Upskilling on the job

Ian and Trent Howe

Trent says that quite a bit of his time over the years has been spent in the classroom, paying attention to things such as health and safety issues and gaining certificates.

He said that as the buildings become taller, the trucks become bigger, as do the licences required to operate them. A recent step up for him has been from his rigid five-axle DAF with a 38-metre boom for which he only needed a Class 4 licence, to the semi-trailer-mounted 47-metre Putzmeister boom pump, which requires him to have a Class 5 licence.

Qualifications and certificates, it would seem, are the name of the game in most businesses these days and to that end, Trent has recently obtained a BESS (Bridge engineering self-supervision) licence.

Justin is the first to admit that before starting work at Ian Howe, the future for him wasn’t looking all that bright, probably because he didn’t consider himself to be all that bright, but he was about to prove himself wrong.

While he may have not seen it in himself, Ian and Harriet could see the spark of a bright and intuitive young man in young Justin who would occasionally work as an offsider for his pump operator father, Dave.

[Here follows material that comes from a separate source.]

0.8333, 0.3333, 0.5172], ["C", 0.0, 0.6667, 0.5172], ["C", 0.0, 0.1667, 0.5172], ["Si", 0.1667, 0.5, 0.4769], ["Si", 0.3333, 0.8333, 0.4769], ["Si", 0.1667, 1.0, 0.4769], ["Si", 0.3333, 0.3333, 0.4769], ["Si", 0.5, 0.6667, 0.4769], ["Si", 0.5, 0.1667, 0.4769], ["Si", 0.6667, 0.5, 0.4769], ["Si", 0.8333, 0.8333, 0.4769], ["Si", 0.6667, 1.0, 0.4769], ["Si", 0.8333, 0.3333, 0.4769], ["Si", 0.0, 0.6667, 0.4769], ["Si", 0.0, 0.1667, 0.4769], ["C", 0.1667, 0.6667, 0.4634], ["C", 0.3333, 0.0, 0.4634], ["C", 0.1667, 0.1667, 0.4634], ["C", 0.3333, 0.5, 0.4634], ["C", 0.5, 0.8333, 0.4634], ["C", 0.5, 0.3333, 0.4634], ["C", 0.6667, 0.6667, 0.4634], ["C", 0.8333, 0.0, 0.4634], ["C", 0.6667, 0.1667, 0.4634], ["C", 0.8333, 0.5, 0.4634], ["C", 0.0, 0.8333, 0.4634], ["C", 0.0, 0.3333, 0.4634], ["Si", 0.1667, 0.6667, 0.4232], ["Si", 0.3333, 0.0, 0.4232], ["Si", 0.1667, 0.1667, 0.4232], ["Si", 0.3333, 0.5, 0.4232], ["Si", 0.5, 0.8333, 0.4232], ["Si", 0.5, 0.3333, 0.4232], ["Si", 0.6667, 0.6667, 0.4232], ["Si", 0.8333, 0.0, 0.4232], ["Si", 0.6667, 0.1667, 0.4232], ["Si", 0.8333, 0.5, 0.4232], ["Si", 0.0, 0.8333, 0.4232], ["Si", 0.0, 0.3333, 0.4232], ["C", 1.0, 0.5, 0.4099], ["C", 0.1667, 0.8333, 0.4099], ["C", 0.0, 0.0, 0.4099], ["C", 0.1667, 0.3333, 0.4099], ["C", 0.3333, 0.6667, 0.4099], ["C", 0.3333, 0.1667, 0.4099], ["C", 0.5, 0.5, 0.4099], ["C", 0.6667, 0.8333, 0.4099], ["C", 0.5, 1.0, 0.4099], ["C", 0.6667, 0.3333, 0.4099], ["C", 0.8333, 0.6667, 0.4099], ["C", 0.8333, 0.1667, 0.4099], ["Si", 1.0, 0.5, 0.3695], ["Si", 0.1667, 0.8333, 0.3695], ["Si", 0.0, 0.0, 0.3695], ["Si", 0.1667, 0.3333, 0.3695], ["Si", 0.3333, 0.6667, 0.3695], ["Si", 0.3333, 0.1667, 0.3695], ["Si", 0.5, 0.5, 0.3695], ["Si", 0.6667, 0.8333, 0.3695], ["Si", 0.5, 1.0, 0.3695], ["Si", 0.6667, 0.3333, 0.3695], ["Si", 0.8333, 0.6667, 0.3695], ["Si", 0.8333, 0.1667, 0.3695], ["C", 0.1667, 0.6667, 0.3561], ["C", 0.3333, 0.0, 0.3561], ["C", 0.1667, 0.1667, 0.3561], ["C", 0.3333, 0.5, 0.3561], ["C", 0.5, 0.8333, 0.3561], ["C", 0.5, 0.3333, 0.3561], ["C", 0.6667, 0.6667, 0.3561], ["C", 0.8333, 0.0, 0.3561], ["C", 0.6667, 0.1667, 0.3561], ["C", 0.8333, 0.5, 0.3561], ["C", 0.0, 0.8333, 0.3561], ["C", 0.0, 0.3333, 0.3561], ["H", 0.1667, 0.6667, 0.3333], ["H", 0.3333, 0.0, 0.3333], ["H", 0.1667, 0.1667, 0.3333], ["H", 0.3333, 0.5, 0.3333], ["H", 0.5, 0.8333, 0.3333], ["H", 0.5, 0.3333, 0.3333], ["H", 0.6667, 0.6667, 0.3333], ["H", 0.8333, 0.0, 0.3333], ["H", 0.6667, 0.1667, 0.3333], ["H", 0.8333, 0.5, 0.3333], ["H", 0.0, 0.8333, 0.3333], ["H", 0.0, 0.3333, 0.3333], ["Si", 0.0054, 0.5033, 0.0001], ["Si", 0.1717, 0.8331, 0.9994], ["Si", 0.9948, 0.9955, 0.9972], ["Si", 0.1666, 0.3318, 0.9984], ["Si", 0.3361, 0.6671, 0.9991], ["Si", 0.3314, 0.1686, 0.9993], ["Si", 0.4979, 0.4972, 0.9994], ["Si", 0.6663, 0.832, 0.9996], ["Si", 0.5005, 0.0001, 0.0002], ["Si", 0.6645, 0.3344, 0.9986], ["Si", 0.8315, 0.6639, 0.0093], ["Si", 0.8328, 0.1668, 0.9996], ["C", 0.169, 0.6678, 0.0133], ["C", 0.3335, 0.0004, 0.0132], ["C", 0.1623, 0.1638, 0.0125], ["C", 0.3327, 0.4988, 0.0129], ["C", 0.5012, 0.8337, 0.0133], ["C", 0.5, 0.3333, 0.0135], ["C", 0.665, 0.6654, 0.0139], ["C", 0.8326, 1.0, 0.0126], ["C", 0.6668, 0.1679, 0.0129], ["C", 0.8348, 0.4981, 0.0137], ["C", 0.0018, 0.8319, 0.0127], ["C", 0.0003, 0.3339, 0.0126], ["Si", 0.1676, 0.6669, 0.0534], ["Si", 0.3336, 0.9999, 0.0533], ["Si", 0.1654, 0.1665, 0.0528], ["Si", 0.3326, 0.4989, 0.053], ["Si", 0.5003, 0.8338, 0.0533], ["Si", 0.4993, 0.3325, 0.0533], ["Si", 0.6652, 0.6662, 0.0546], ["Si", 0.8335, 0.001, 0.053], ["Si", 0.666, 0.1665, 0.0532], ["Si", 0.8334, 0.4986, 0.0546], ["Si", 0.0013, 0.8341, 0.0542], ["Si", 0.0006, 0.3333, 0.0531], ["C", 0.1667, 0.5, 0.067], ["C", 0.3333, 0.8333, 0.067], ["C", 0.1667, 1.0, 0.067], ["C", 0.3333, 0.3333, 0.067], ["C", 0.5, 0.6667, 0.067], ["C", 0.5, 0.1667, 0.067], ["C", 0.6667, 0.5, 0.067], ["C", 0.8333, 0.8333, 0.067], ["C", 0.6667, 1.0, 0.067], ["C", 0.8333, 0.3333, 0.067], ["C", 0.0, 0.6667, 0.067], ["C", 0.0, 0.1667, 0.067], ["Si", 0.1667, 0.5, 0.1074], ["Si", 0.3333, 0.8333, 0.1074], ["Si", 0.1667, 1.0, 0.1074], ["Si", 0.3333, 0.3333, 0.1074], ["Si", 0.5, 0.6667, 0.1074], ["Si", 0.5, 0.1667, 0.1074], ["Si", 0.6667, 0.5, 0.1074], ["Si", 0.8333, 0.8333, 0.1074], ["Si", 0.6667, 1.0, 0.1074], ["Si", 0.8333, 0.3333, 0.1074], ["Si", 0.0, 0.6667, 0.1074], ["Si", 0.0, 0.1667, 0.1074], ["C", 0.1667, 0.6667, 0.1208], ["C", 0.3333, 0.0, 0.1208], ["C", 0.1667, 0.1667, 0.1208], ["C", 0.3333, 0.5, 0.1208], ["C", 0.5, 0.8333, 0.1208], ["C", 0.5, 0.3333, 0.1208], ["C", 0.6667, 0.6667, 0.1208], ["C", 0.8333, 0.0, 0.1208], ["C", 0.6667, 0.1667, 0.1208], ["C", 0.8333, 0.5, 0.1208], ["C", 0.0, 0.8333, 0.1208], ["C", 0.0, 0.3333, 0.1208], ["Si", 0.1667, 0.6667, 0.161], ["Si", 0.3333, 0.0, 0.161], ["Si", 0.1667, 0.1667, 0.161], ["Si", 0.3333, 0.5, 0.161], ["Si", 0.5, 0.8333, 0.161], ["Si", 0.5, 0.3333, 0.161], ["Si", 0.6667, 0.6667, 0.161], ["Si", 0.8333, 0.0, 0.161], ["Si", 0.6667, 0.1667, 0.161], ["Si", 0.8333, 0.5, 0.161], ["Si", 0.0, 0.8333, 0.161], ["Si", 0.0, 0.3333, 0.161], ["C", 1.0, 0.5, 0.1743], ["C", 0.1667, 0.8333, 0.1743], ["C", 0.0, 0.0, 0.1743], ["C", 0.1667, 0.3333, 0.1743], ["C", 0.3333, 0.6667, 0.1743], ["C", 0.3333, 0.1667, 0.1743], ["C", 0.5, 0.5, 0.1743], ["C", 0.6667, 0.8333, 0.1743], ["C", 0.5, 1.0, 0.1743], ["C", 0.6667, 0.3333, 0.1743], ["C", 0.8333, 0.6667, 0.1743], ["C", 0.8333, 0.1667, 0.1743], ["Si", 1.0, 0.5, 0.2147], ["Si", 0.1667, 0.8333, 0.2147], ["Si", 0.0, 0.0, 0.2147], ["Si", 0.1667, 0.3333, 0.2147], ["Si", 0.3333, 0.6667, 0.2147], ["Si", 0.3333, 0.1667, 0.2147], ["Si", 0.5, 0.5, 0.2147], ["Si", 0.6667, 0.8333, 0.2147], ["Si", 0.5, 1.0, 0.2147], ["Si", 0.6667, 0.3333, 0.2147], ["Si", 0.8333, 0.6667, 0.2147], ["Si", 0.8333, 0.1667, 0.2147], ["C", 0.1667, 0.6667, 0.2282], ["C", 0.3333, 0.0, 0.2282], ["C", 0.1667, 0.1667, 0.2282], ["C", 0.3333, 0.5, 0.2282], ["C", 0.5, 0.8333, 0.2282], ["C", 0.5, 0.3333, 0.2282], ["C", 0.6667, 0.6667, 0.2282], ["C", 0.8333, 0.0, 0.2282], ["C", 0.6667, 0.1667, 0.2282], ["C", 0.8333, 0.5, 0.2282], ["C", 0.0, 0.8333, 0.2282], ["C", 0.0, 0.3333, 0.2282], ["H", 0.1667, 0.6667, 0.251], ["H", 0.3333, 0.0, 0.251], ["H", 0.1667, 0.1667, 0.251], ["H", 0.3333, 0.5, 0.251], ["H", 0.5, 0.8333, 0.251], ["H", 0.5, 0.3333, 0.251], ["H", 0.6667, 0.6667, 0.251], ["H", 0.8333, 0.0, 0.251], ["H", 0.6667, 0.1667, 0.251], ["H", 0.8333, 0.5, 0.251], ["H", 0.0, 0.8333, 0.251], ["H", 0.0, 0.3333, 0.251], ["La", 0.2109, 0.3207, 0.6984], ["Ga", 0.0933, 0.6611, 0.8116], ["N", 0.0667, 0.9606, 0.7792], ["N", 0.683, 0.3554, 0.9624], ["La", 0.2626, 0.8989, 0.8764], ["O", 0.68, 0.8459, 0.6207], ["Ga", 0.9867, 0.9288, 0.7001], ["O", 0.3049, 0.9028, 0.7523], ["O", 0.4468, 0.5739, 0.9095], ["O", 0.7791, 0.6459, 0.8991], ["Ga", 0.2278, 0.5611, 0.8421], ["O", 0.2447, 0.6321, 0.8785], ["N", 0.5057, 0.5228, 0.6219], ["Ga", 0.9314, 0.2343, 0.8907], ["O", 0.0506, 0.4599, 0.8204], ["La", 0.6596, 0.9618, 0.9328], ["O", 0.257, 0.5587, 0.6718], ["O", 0.8606, 0.0399, 0.8997], ["O", 0.6812, 0.9972, 0.7378], ["Ga", 0.564, 0.992, 0.7089], ["La", 0.4744, 0.7741, 0.6484], ["O", 0.9984, 0.3192, 0.6678], ["La", 0.5081, 0.3511, 0.9326], ["La", 0.5667, 0.7493, 0.8149], ["Ga", 0.1366, 0.4658, 0.6409], ["O", 0.8301, 0.1751, 0.6183], ["O", 0.6634, 0.8186, 0.9654], ["Ga", 0.4566, 0.34, 0.7536], ["O", 0.6067, 0.9807, 0.8072], ["N", 0.008, 0.6421, 0.7754], ["O", 0.9978, 0.2193, 0.7704], ["O", 0.6892, 0.3773, 0.8229], ["O", 0.9953, 0.0012, 0.6171], ["La", 0.1255, 0.1276, 0.9291], ["O", 0.5555, 0.4018, 0.8766], ["O", 0.9902, 0.5908, 0.674], ["O", 0.0343, 0.6992, 0.8476], ["O", 0.3419, 0.0695, 0.8386], ["Ga", 0.4466, 0.7223, 0.8857], ["O", 0.0542, 0.8922, 0.9028], ["O", 0.3519, 0.078, 0.9119], ["O", 0.4083, 0.3547, 0.6719], ["N", 0.3301, 0.1675, 0.9633], ["O", 0.0063, 0.5012, 0.6191], ["Ga", 0.3401, 0.0098, 0.9486], ["Ga", 0.6583, 0.3131, 0.7234], ["O", 0.7876, 0.7933, 0.6887], ["Ga", 0.8382, 0.3437, 0.949], ["O", 0.0982, 0.0499, 0.6695], ["Ga", 0.8673, 0.1645, 0.7345], ["La", 0.751, 0.5287, 0.7831], ["La", 0.5293, 0.16, 0.6516], ["O", 0.8281, 0.1729, 0.9639], ["O", 0.162, 0.3292, 0.9634], ["La", 0.8306, 0.4719, 0.863], ["La", 0.2087, 0.5161, 0.9304], ["O", 0.2968, 0.6385, 0.6175], ["Ga", 0.8873, 0.3893, 0.6848], ["Ga", 0.593, 0.5865, 0.8854], ["N", 0.2795, 0.2023, 0.7385], ["La", 0.6755, 0.5486, 0.6574], ["N", 0.1085, 0.8678, 0.7165], ["Ga", 0.0148, 0.6649, 0.6373], ["Ga", 0.3568, 0.3448, 0.6339], ["O", 0.3331, 0.6705, 0.965], ["Ga", 0.2961, 0.0378, 0.7263], ["La", 0.2149, 0.4462, 0.7819], ["O", 0.8672, 0.9884, 0.8239], ["O", 0.8484, 0.2549, 0.8585], ["La", 0.4037, 0.9802, 0.7973], ["N", 0.8438, 0.3216, 0.7231], ["O", 0.0029, 0.5073, 0.9646], ["O", 0.2505, 0.5034, 0.7349], ["O", 0.6601, 0.3443, 0.6205], ["N", 0.6049, 0.743, 0.864], ["N", 0.3278, 0.1644, 0.6213], ["Ga", 0.1537, 0.0042, 0.6354], ["O", 0.7895, 0.7025, 0.8214], ["O", 0.3208, 0.462, 0.8316], ["La", 0.9281, 0.7494, 0.9412], ["O", 0.6988, 0.3618, 0.6809], ["O", 0.496, 0.9997, 0.9647], ["N", 0.9753, 0.9606, 0.9617], ["O", 0.174, 0.3348, 0.62], ["La", 0.876, 0.8635, 0.8666], ["La", 0.1965, 0.6676, 0.7121], ["N", 0.1621, 0.8383, 0.6235], ["O", 0.8471, 0.6594, 0.6206], ["O", 0.4912, 0.9786, 0.6196], ["O", 0.6394, 0.0233, 0.6724], ["O", 0.7266, 0.7673, 0.7715], ["N", 0.9806, 0.0886, 0.7189], ["O", 0.884, 0.3609, 0.9113], ["O", 0.6152, 0.4769, 0.7299], ["O", 0.5789, 0.2632, 0.7622], ["O", 0.1759, 0.8379, 0.9637], ["Ga", 0.89, 0.8693, 0.7976], ["O", 0.5064, 0.5009, 0.9653], ["La", 0.8658, 0.0565, 0.6523], ["La", 0.6362, 0.7437, 0.728], ["La", 0.8311, 0.1818, 0.8131], ["N", 0.3038, 0.7267, 0.8148], ["O", 0.4818, 0.1128, 0.7084], ["O", 0.122, 0.307, 0.8997], ["La", 0.4385, 0.3175, 0.8342], ["Ga", 0.0893, 0.8225, 0.7575], ["Ga", 0.0815, 0.1045, 0.7544], ["O", 0.4468, 0.7933, 0.7044], ["O", 0.4531, 0.4443, 0.7848], ["O", 0.4555, 0.88, 0.9025]]}, "definitions": "The barrier for holes is the channel's valence edge less the insulator's, and that for electrons is the insulator's conduction edge less the channel's. By our own rule, the glass's valence edge passes over one filled level for every 20 anions, which in oxides usually puts it 0.2 to 0.7 eV under the highest, and with nitrogen can put it further. Its conduction edge passes over up to as many empty levels that are spread over fewer than ten atoms.", "run_times": ["r²SCAN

It wasn’t long before they had him working full-time in the firm, initially as a hose hand—a position he wasn’t bound to remain in for long.

Just like Trent, Justin had the skillsets and temperament to be trained up to operate a pump of his own, so he also progressed through the ranks, and today he’s in charge of a DAF-mounted 32-metre Jun Jin boom pump.

Clearly, one of the attributes of an efficient boom pump operator is the ability to multitask, as both Justin and Trent somehow managed to temporarily shut down their respective operations for an interview with a magazine reporter asking inane questions.

Shannon Brewerton

All this happened seamlessly without interfering with the job at hand and was done with big smiles on their faces, with Trent going the extra mile by sharing some of the photos he has on his phone of some of the recent pumping jobs he’s working on.

Later in the day, we chatted with foreman/operator Shannon Brewerton, who spoke of the commitment to the job not only by Trent and Justin but also by the rest of the Ian Howe team.

His closing comment was interesting; he said that the job requires some pretty early starts and that it doesn’t end when the pumping’s done: "There’s typically a one-hour washdown and grease back at the yard, all ready for an early start tomorrow."